Viscoelastic AVO equations: Born versus Aki-Richards approximations
Shahpoor Moradi, Kristopher A. Innanen
Anelastic properties of reservoir rocks are important and sensitive indicators of fluid saturation and viscosity changes due (for instance) to steam injection. The description of seismic waves propagating through viscoelastic continua is quite complex, involving a range of unique homogeneous and inhomogeneous modes. This is true even in the relatively simple theoretical environment of amplitude-variation-with-offset (AVO) analysis. For instance, a complete treatment of the problem of linearizing the solutions of the lowloss viscoelastic Zoeppritz equations, to obtain an extended Aki-Richards approximation (one that is in accord with the appropriate complex Snell’s law) is lacking in the literature. Also missing is a clear analytical path allowing such forms to be reconciled with more general volume scattering pictures of viscoelastic seismic wave propagation.
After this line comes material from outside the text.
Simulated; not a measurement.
{"formula": "Zr8C3Bi2N3", "space_group": "P-3m1", "property": "relaxed structure and formation energy", "method": {"name": "r²SCAN", "program": "dft", "known_error": "On compounds other than oxides and halides in our tests, it missed measured formation enthalpies by 0.06 eV per atom and volumes by 1.6% on average. Its competing phases and elements may have used any of our builds. Put on one zero, their energies agreed within 0.13 meV per atom in nine of ten, but about one magnetic run in fifty ended in another state."}, "notes": ["A learned potential took the relaxation's first steps, and DFT finished it. No distortion of lower symmetry was looked for, except any that an order of spins or orbitals brings, so the crystal may be unstable against one.", "The values with spin–orbit coupling rest on a further run, with no atom moved. All the others leave it out.", "The hull is built from a list of measured and predicted phases of these elements, in the same method. Most of those were relaxed by a learned potential and then loosely by DFT, which in a few left the potential's cell as it was.", "In our tests the cohesive energies of 22 transition metals missed by 0.4 eV per atom on average, and a compound carries its elements' errors in proportion.", "Without spin–orbit coupling, which lowers free atoms of Tl, Pb, Bi and Po, the cohesive energy is too high.", "The states at the Fermi level are averaged over about 0.1 eV.", "A label such as Zr1 counts that element's sites, in the structure's order.", "Our list of phases has no other structure of this formula, so none was compared."], "values": {"formation_energy_eV_per_atom": -1.171, "energy_above_hull_meV_per_atom": 98, "cohesive_energy_eV_per_atom": 6.63, "band_gap_eV": 0.0, "states_at_fermi_level_per_eV_per_atom": 0.36, "unenhanced_sommerfeld_coefficient_mJ_per_K2_per_mol_of_atoms": 0.85, "density_g_per_cm3": 8.26, "volume_Å3_per_atom": 15.41, "magnetic_order": "none", "formation_energy_with_spin_orbit_eV_per_atom": -1.162, "band_gap_with_spin_orbit_eV": 0.0, "states_at_fermi_level_with_spin_orbit_per_eV_per_atom": 0.37, "dimensions_of_bonding": 3, "is_polar": false, "nearest_neighbours_Å": {"Zr–C": 2.26, "Zr–N": 2.29, "Zr–Bi": 3.12}, "neighbours": {"Zr1": "3 C at 2.26 Å, 3 Bi at 3.13 Å and 9 Zr (3 at 3.25 and 6 at 3.36 Å)", "Zr2": "3 N at 2.31 Å, 3 Bi at 3.12 Å and 9 Zr (3 at 3.13 and 6 at 3.36 Å)", "Zr3": "6 C (3 at 2.34 and 3 at 2.42 Å) and 12 Zr (3 at 3.25, 3 at 3.26 and 6 at 3.36 Å) [ZrC₆ octahedron]", "Zr4": "6 N (3 at 2.29 and 3 at 2.36 Å) and 12 Zr (3 at 3.13, 3 at 3.30 and 6 at 3.36 Å) [ZrN₆ octahedron, angles 87 to 95°]", "C1 and C2": "6 Zr at 2.26 to 2.42 Å", "Bi": "6 Zr (3 at 3.12 and 3 at 3.13 Å) and 6 Bi at 3.36 Å [anticuboctahedron]", "N1": "6 Zr at 2.36 Å", "N2": "6 Zr (3 at 2.29 and 3 at 2.31 Å)"}, "lowest_mixture_of_other_formulas": [{"formula": "Zr2CN", "space_group": "I4_1/amd", "share_of_atoms": 0.75, "formation_energy_eV_per_atom": -1.534, "structure_is_from": "our own calculations"}, {"formula": "ZrBi", "space_group": "Cmcm", "share_of_atoms": 0.25, "formation_energy_eV_per_atom": -0.477, "structure_is_from": "the Materials Project"}], "energy_above_that_mixture_meV_per_atom": 98}, "structure": {"cell": {"a": 3.357, "c": 25.25}, "sites": [["Zr", "2c", 0, 0, 0.1554], ["Zr", "2c", 0, 0, 0.3497], ["Zr", "2d", "1/3", "2/3", 0.0519], ["Zr", "2d", "1/3", "2/3", 0.447], ["C", "1a", 0, 0, 0], ["C", "2d", "1/3", "2/3", 0.8905], ["Bi", "2d", "1/3", "2/3", 0.2529], ["N", "1b", 0, 0, 0.5], ["N", "2d", "1/3", "2/3", 0.6009]], "relaxed_in": "r²SCAN", "before_relaxation": {"source": "a calculated one from the Open Quantum Materials Database", "space_group": "P-3m1", "cell": {"a": 3.362, "c": 25.358}, "sites": [["Zr", "2c", 0, 0, 0.1546], ["Zr", "2c", 0, 0, 0.3492], ["Zr", "2d", "1/3", "2/3", 0.0516], ["Zr", "2d", "1/3", "2/3", 0.4471], ["C", "1a", 0, 0, 0], ["C", "2d", "1/3", "2/3", 0.8913], ["Bi", "2d", "1/3", "2/3", 0.252], ["N", "1b", 0, 0, 0.5], ["N", "2d", "1/3", "2/3", 0.6023]]}}, "notes_on_the_results": {"notes": ["Through its 0 to 6 C and 0 to 6 N, each Zr shares edges with 3 to 12 Zr, and corners with 6 to 9 Zr (Zr–C/N–Zr 93 to 180°). That count leaves out Bi.", "The formation energy is relative to ω-Zr (lower in r²SCAN than its usual form), graphite, rhombohedral Bi and N₂ molecules.", "No lower state came from starting with parallel or opposed spins."]}, "run_times": {"relaxation_and_ground_state": ["The learned potential PET-MAD, first guess at the structure, which DFT may not use (16 atoms): 14 s on 4 vCPUs (AMD EPYC).", "r²SCAN single point, 8 runs (16 atoms): from 10 s (242 k-points, light settings) to 34 s (144 k-points, spin-polarised, light settings) on 4 vCPUs (Intel Xeon), summing to 2.5 min.", "r²SCAN single point, 5 runs: from 6 s (16 atoms, 450 k-points) to 50 s (32 atoms, 144 k-points, spin-polarised, light settings) on 16 vCPUs, summing to 2.0 min.", "r²SCAN relaxation (16 atoms, 225 k-points, 9 steps): 9 s on 16 vCPUs (AMD EPYC).", "r²SCAN single point with band energies (16 atoms, 225 k-points, bands at 102 k-points): 7 s on 16 vCPUs (AMD EPYC).", "r²SCAN single point with density of states (16 atoms, 144 k-points, 1,152-point k-mesh for the density of states): 7 s on 16 vCPUs (AMD EPYC).", "r²SCAN+SOC single point with density of states (16 atoms, 144 k-points, 1,152-point k-mesh for the density of states): 47 s on 16 vCPUs (Intel Xeon).", "Together these used 62 vCPU-minutes."]}}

Our analysis, which provides these two missing elements, leads to approximate reflection and transmission coefficients for the P- and types I S- waves as formulated by Borcherdt. These involve additional, complex, terms alongside those of the standard isotropic-elastic Aki-Richards equation. The extra terms are shown to have a significant influence on reflection strengths, particularly when the degree of inhomogeneity is high. The particular AVO forms we present are finally shown to be special cases of potentials for volume scattering from viscoelastic inclusions.